These very first words of Jesus Christ from the cross, “Father, forgive them, for they do not know what they are doing” should impact us with their full intensity for both the substance of their message and their preeminence as the first of the seven statements. With these words, Jesus extends forgiveness to the crowd that a week earlier had cheered His arrival, but now mocked Him and demanded His death. He just offered forgiveness to the Jewish leaders who had orchestrated this heinous premeditated act of injustice. Jesus has just extended forgiveness to the very Roman guards who drove in the spikes and now gambled for His cloak. He has just extended forgiveness to you and me. The realization and acceptance of His words of forgiveness is the doorway to the restoration of relationship with our Holy God. In response to these powerful words, we must cry out, “Father, I accept Your forgiveness and I extend forgiveness to myself and others.”

First, we need to extend forgiveness to ourselves. We need to experience the freedom from the shame of the past. Jesus looked at the woman caught in the act of adultery and in the absence of her accusers says, “Then neither do I condemn you, Go now and leave your life of sin” (John 8:21). Jesus had every right to condemn her. She had clearly violated His law. He had every right to stone her; there were the mandated two witnesses to her sin. He had every right to reject her; she had chosen an unworthy lifestyle. But Jesus forgave her. Like this woman, all of us have missed the mark set for us by our Heavenly Father. All of us have been caught in the act and stand before Christ without defense. His desire is not to have stones thrown at us, not even those that are self-inflicted. Many of us suffer from the effects of depression, anger directed inward, from which we need to be set free. Christ, however, calls us to see ourselves as a person of value, so valuable that Christ sacrificed himself for us. We need to accept the forgiveness Christ offers for our past mistakes, hurts upon ourselves and others, and out and out sins. Jesus awaits each and every one of us on the beach with a meal like He did with Simon Peter to offer hope, reconciliation, and a new calling and purpose. Oswald Chambers writes of the holy believer, “Sanctification means to be intensely focused on God’s point of view.”2 This includes God’s view of us. We must see ourselves through the eyes of love our Creator has for us. What true joy it is to know that we are loved, accepted and free from the past that weighed us down. Those to whom Christ has set free are free indeed.

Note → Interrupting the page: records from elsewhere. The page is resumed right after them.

Simulation summary

We ran TASK on r²SCAN geometries on the antiphase boundary with (110) as its boundary plane in ZnTe in F-43m (after in-plane rigid-body translation from the ideal structure, 3% compressive strain normal to the plane, including work against the constant stress, fault spacing 30 Å) (remark: not checked against measurements) and found that its calculated bandgap narrowing is 1.557 eV, its valence band maximum relative to that of the perfect crystal is 0.641 eV and its E_CBM − E_CBM(perfect crystal) is -0.916 eV.
When the (111) coherent twin boundary in InAs in F-43m (rotational twin, periodic images 36 Å apart) is calculated with DFT (r2SCAN) (remark: not checked against measurements; a shift away from the gap comes only from the repetition), the calculated bandgap narrowing is -0.004 eV, the valence band maximum relative to that of the perfect crystal is 0.005 eV and the E_CBM − E_CBM(perfect crystal) is 0.009 eV.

With HSE, we obtain for orthorhombic TlMo<sub>2</sub>O<sub>2</sub>Cl<sub>7</sub> (Pmmn) a calculated widest DOS gap near the Fermi level E<sub>F</sub> of 2.236 eV, a calculated HOMO-LUMO energy gap ΔE<sub>HL</sub> of 2.236 eV and a largest on-site spin moment of 0.879 Bohr magnetons.
With DD-r2SCANH, we obtain for a neutral carbon vacancy in orthorhombic CsRbC<sub>2</sub> (Pnma) (32-atom cell) a calculated widest DOS gap near the Fermi level E<sub>F</sub> of 3.026 eV, a calculated HOMO-LUMO energy gap ΔE<sub>HL</sub> of 3.026 eV, a total spin magnetic moment of the cell of 2 Bohr magnetons and a largest on-site spin moment of 1.625 Bohr magnetons.
Calculations on cubic Nb<sub>4</sub>SnSe<sub>8</sub> (F-43m) with HSE yield a calculated widest DOS gap near the Fermi level E<sub>F</sub> of 0.469 eV and a calculated HOMO-LUMO energy gap ΔE<sub>HL</sub> of 0.000 eV.
With r²SCAN, we obtain for an aluminum dopant on a germanium site in orthorhombic Sn<sub>4</sub>GeSi<sub>3</sub> (Amm2) (1 in 4) a calculated widest DOS gap near the Fermi level E<sub>F</sub> of 0.223 eV and a calculated HOMO-LUMO energy gap ΔE<sub>HL</sub> of 0.000 eV.
Calculations on triclinic Ag<sub>2</sub>AlAsS<sub>4</sub> (P1) with GGA-PBEsol yield a calculated widest DOS gap near the Fermi level E<sub>F</sub> of 1.108 eV and a calculated HOMO-LUMO energy gap ΔE<sub>HL</sub> of 1.108 eV.
With HSE, we obtain for a phosphorus dopant on a germanium site in double perovskite MgLa<sub>2</sub>GeO<sub>6</sub> (1 in 4) a calculated widest DOS gap near the Fermi level E<sub>F</sub> of 5.497 eV and a calculated HOMO-LUMO energy gap ΔE<sub>HL</sub> of 0.000 eV.
With r²SCAN, we obtain for an aluminum dopant on a titanium site in cubic titanium orthosilicate (TiSiO<sub>4</sub>) (F-43m) (1 in 4) a calculated widest DOS gap near the Fermi level E<sub>F</sub> of 4.266 eV and a calculated HOMO-LUMO energy gap ΔE<sub>HL</sub> of 0.000 eV.
With DD-RSH-CAM, we obtain for a neutral K vacancy (site 2 of 2) in K2CdPbO4 (P2/m) (32-atom cell) a calculated widest DOS gap near the Fermi level E<sub>F</sub> of 1.908 eV, a calculated HOMO-LUMO energy gap ΔE<sub>HL</sub> of 0.000 eV, a total spin magnetic moment of the cell of 1 Bohr magnetons and a largest on-site spin moment of 0.180 Bohr magnetons.
Calculations on a lithium dopant on a tin site (next to 3 S and 3 Te) in trigonal Pb<sub>4</sub>Sn<sub>2</sub>S<sub>3</sub>Te<sub>3</sub> (P3m1) (1 in 6) with HSE yield a calculated widest DOS gap near the Fermi level E<sub>F</sub> of 0.591 eV and a calculated HOMO-LUMO energy gap ΔE<sub>HL</sub> of 0.000 eV.
With GGA-PBEsol, we obtain for a palladium dopant on a copper site in chalcopyrite copper aluminum diselenide (1 in 16) (remark: doubtful: the moment doesn't fit the electron count, so bands are partly filled on this k-mesh) a calculated widest DOS gap near the Fermi level E<sub>F</sub> of 0.721 eV and a calculated HOMO-LUMO energy gap ΔE<sub>HL</sub> of 0.000 eV. Experimentally, undoped CuAlSe2 (I-42d) has a band gap of 2.72 eV (298 K, direct).
Calculations on a neutral mercury antisite on the arsenic site in rhombohedral Cs<sub>2</sub>K<sub>2</sub>HgAs<sub>2</sub> (R-3m) (28-atom cell) with r²SCAN yield a calculated widest DOS gap near the Fermi level E<sub>F</sub> of 0.444 eV and a calculated HOMO-LUMO energy gap ΔE<sub>HL</sub> of 0.000 eV.
With HSE, we obtain for orthorhombic In<sub>3</sub>Ga<sub>4</sub>P<sub>6</sub>As (Imm2) a calculated widest DOS gap near the Fermi level E<sub>F</sub> of 1.621 eV and a calculated HOMO-LUMO energy gap ΔE<sub>HL</sub> of 1.621 eV.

Computed values

Q: What does r2SCAN+SOC give for a neutral Al interstitial in La2CuAl3 in P63/mmc (36-atom cell)?
A: The density of electronic states g(E) within roughly 0.4 eV on either side of the Fermi level is 0.492 states/eV per atom.

Q: What does r2SCAN give for Au substituting for Ni (site 7 of 9) in Mn2Fe2Co3Ni9 in Pmm2 (11.1% Au)?
A: The density of electronic states g(E) within roughly 0.4 eV on either side of the Fermi level is 0.557 states/eV per atom, the spin polarization P close to the Fermi level is -44.58 %, the net spin magnetization integrated over the cell is 24.55 μ_B and the maximum site-projected spin moment is 3.733 μ_B.

Q: What does HSE06 give for neutral aluminum on the zirconium site (Al_Zr) (14-fold site) in Zr6FeAl2 in P-62m, No. 189 (27-atom supercell)?
A: The density of electronic states g(E) within roughly 0.4 eV on either side of the Fermi level is 0.727 states/eV per atom.

Q: What does PBEsol give for a neutral fluorine vacancy (V_F) in CuF3 in Im-3, No. 204 (32-atom supercell)?
A: The density of electronic states g(E) within roughly 0.4 eV on either side of the Fermi level is 0.474 states/eV per atom.

Q: What does TM give for a neutral Y vacancy in Y3PtAl3Si2 in P-62m (27-atom cell)?
A: The density of electronic states g(E) within roughly 0.4 eV on either side of the Fermi level is 0.338 states/eV per atom.

Q: What does LDA give for I substituting for Te in MoCu3Te4 in P-43m (1 in 16)?
A: The density of electronic states g(E) within roughly 0.4 eV on either side of the Fermi level is 0.731 states/eV per atom.

Q: What does HSE06 give for a neutral Y interstitial in YPd3Au4 in C2/m (32-atom cell) (remark: doubtful: a label or description may not fit the structure that was computed)?
A: The density of electronic states g(E) within roughly 0.4 eV on either side of the Fermi level is 0.293 states/eV per atom.

Q: What does HSE12 give for Ba2YHfO6 in Fm-3m, No. 225 (remark: doubtful: a missing or small moment may come from starting with too little spin, or none)?
A: The density of electronic states g(E) within roughly 0.4 eV on either side of the Fermi level is 0.532 states/eV per atom.

Task: estimate the AM05 result for lead at the tin position (Pb_Sn) in Y4SnBi2 in I-42d, No. 122 (1 out of 4).
Answer: density of electronic states g(E) within roughly 0.4 eV on either side of the Fermi level 0.877 states/eV per atom

Task: estimate the r2SCAN+SOC result for Nb2Mo2AlC3 in P63/mmc, No. 194.
Answer: density of electronic states g(E) within roughly 0.4 eV on either side of the Fermi level 0.447 states/eV per atom

Task: estimate the PBEsol result for NiCu3Al in Cm.
Answer: density of electronic states g(E) within roughly 0.4 eV on either side of the Fermi level 0.595 states/eV per atom, spin polarization P close to the Fermi level -10.40 % and maximum site-projected spin moment 0.173 μ_B

Task: estimate the PBEsol result for Mo5WIr4Ni2 in Cm, No. 8.
Answer: density of electronic states g(E) within roughly 0.4 eV on either side of the Fermi level 0.813 states/eV per atom and excess enthalpy over a mechanical mixture of P-6m2 Mo3Ir2Ni and P-6m2 W3Ir2Ni 0.116 meV/atom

Second, we need to extend forgiveness to those who have wronged us and caused us great pain. Life is often painful and the source has been carried out by the hand of others selfishly seeking their own agenda. We, however, must still forgive as Christ forgave us. Corrie ten Boom, the Dutch survivor of a Nazi concentration camp, found herself face to face with one of her former prison guards following a service at which she was the featured speaker. She wanted to hate him, but the power of Christ’s forgiveness overcame her. She extended her hand and offered fellowship and forgiveness to him, a now saved former Nazi. God performed something supernatural in her and He can do it in each of us. Prior to this event, when Corrie ten Boon had struggled with this thing called forgiveness, she had sought the help of a kindly pastor. He responded that up in the church’s tower was a bell which was rung by pulling on a rope. The pastor said, that once someone pulled on the bell to make it ring, if they let go of the rope the bell would continue to ring slower and slower until it would stop and be silent. He believed that when we forgive, we take our hand off of the rope and even though our angry thoughts keep coming back to us for a while, eventually they will grow silent within us and forgiveness will have its completed work. Our act of forgiveness may need to be extended to the parent who abandoned us before we could ever get to know them or the one who heaped abuse or unrealistic expectations upon us that stole the joy of childhood from us. It may be those that bullied us as children or the mate that ran from their vows. The fallen earth that we live in brings with it much pain and much disappointment, but we don’t have to be controlled or driven by it. We must take hold of Christ’s forgiveness and offer it to a hurtful and hurting world. Doing this allows us to transcend the pain and grow beyond it in healing and renewal. Forgiveness opens the doorway to joy and true agape love. We are most Christ-like when we forgive and move on.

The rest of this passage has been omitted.